Monday, April 2, 2007

Walking Through New Orleans - Coral Records

Walking Through New Orleans



1968 Coral Records CRL 757503 Stereo / CRL 57503 Mono


Side 1
1. Walking Through New Orleans
2. Lazybones
3. South
4. Cute
5. Johnson Rag
6. Royal Street Blues

Sde 2
1. In The Mood
2. Careless Club
3. The Mardi Gras Walking Club
4. Ol' Creole
5. Clarinet Marmalade


Liner Notes:


WALKING THROUGH NEW ORLEANS PETE FOUNTAIN

Clarinet Solos With Orchestra
Arranged and Produced by Charles Bud Dant

Pete Fountain - Charles Bud Dant
Walking Through New Orleans is a title of more than ordinary significance to the jazz musicians of the Crescent City, for their participation is essential to the gay parades that are such a joyful feature of the city's life.

At Mardi Gras, a tavern to the south of Canal Street is the rendezvous for Pete Fountain's Walking Club, which each year is outfitted in different costumes. In 1968, for example, Christopher Columbus and his era provided the motif. Honored guests like Phil Harris are welcomed to the club, but are not expected to blow. Other visitors like producer Bud Dant, Eddie Miller and Nick Fatool have been required to display their prowess en route, on peck horn, tenor saxophone and drums respectively. The core of the group, however, consists of those much-experienced walkers, Paul Barbarin and the Onward Brass Band.

Some time around 9 in the morning, this colorful assembly debouches on to the street, marshals itself with casual discipline under Pete Fountain's jovial eye, and sets forth clamorously toward the broad expanse of Canal Street, where it turns right and marches steadfastly in the direction of the reviewing stand. After saluting the dignitaries with music, it turns left and north for a devious perambulation of the French Quarter, its estimated time of arrival at Pete Fountain's Storyville being somewhere in the region of 2 o'clock. There the valiant walkers are refreshed and their thirsts properly assuaged.

Memories of such occasions were the inspiration of this album, which collects material recorded over a five-year period, much of it indigenous to New Orleans, and all of it appropriate to the city's taste and musical inclinations.

The title song is at once an evocation and a re-creation of the parade music. Pete is backed by trumpet, tuba, five trombones, bass, banjo, and a formidable percussion section composed of Jack Sperling, Nick Fatool, Godfrey Hirsch and - with his famous bass drum and cymbal - Paul Barbarin. Careless Love was made the next day with the same musicians, except that Elmer Schneider was the only trombonist and John Propst was added on piano.
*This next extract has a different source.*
Relaxed structures: Ba2Pd6SiAs

One point defect at a time was put into Ba2Pd6SiAs: Pd vacancy; Si-on-Pd antisite; Ba vacancy. The perfect cell has 30 atoms. Its lattice was held, and the atoms relaxed.

Ba2Pd6SiAs (R-3m), relaxed in PBEsol:
{"group": "R-3m", "cell": {"a": 6.655, "c": 16.226}, "sites": [["As", "3b", 0, 0, 0.5], ["Ba", "6c", 0, 0, 0.2851], ["Pd", "18h", 0.0614, 0.5307, 0.779], ["Si", "3a", 0, 0, 0]]}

The Mardi Gras Walking Club is explained vocally by a small mixed group, and instrumentally by Pete with a first-class rhythm section made up of Stan Wrightsman (piano), Bobby Gibbons (guitar), Morty Corb (bass) and Jack Sperling (drums). The same group is responsible for Royal Street Blues, a dignified performance as befits the title. Despite the formal, familiar framework, and the 12/8 gait, we are reminded that the street is in the French Quarter by some blues playing with the time-honored feeling. In fact, this is also part of the local tradition: to take old tunes as points of departure and arrival, and sandwich the blues in between. But Ol' Creole is all blues, straightahead, unadorned, as conceived by Pete and Bud Dant, and played by the same well adjusted musicians.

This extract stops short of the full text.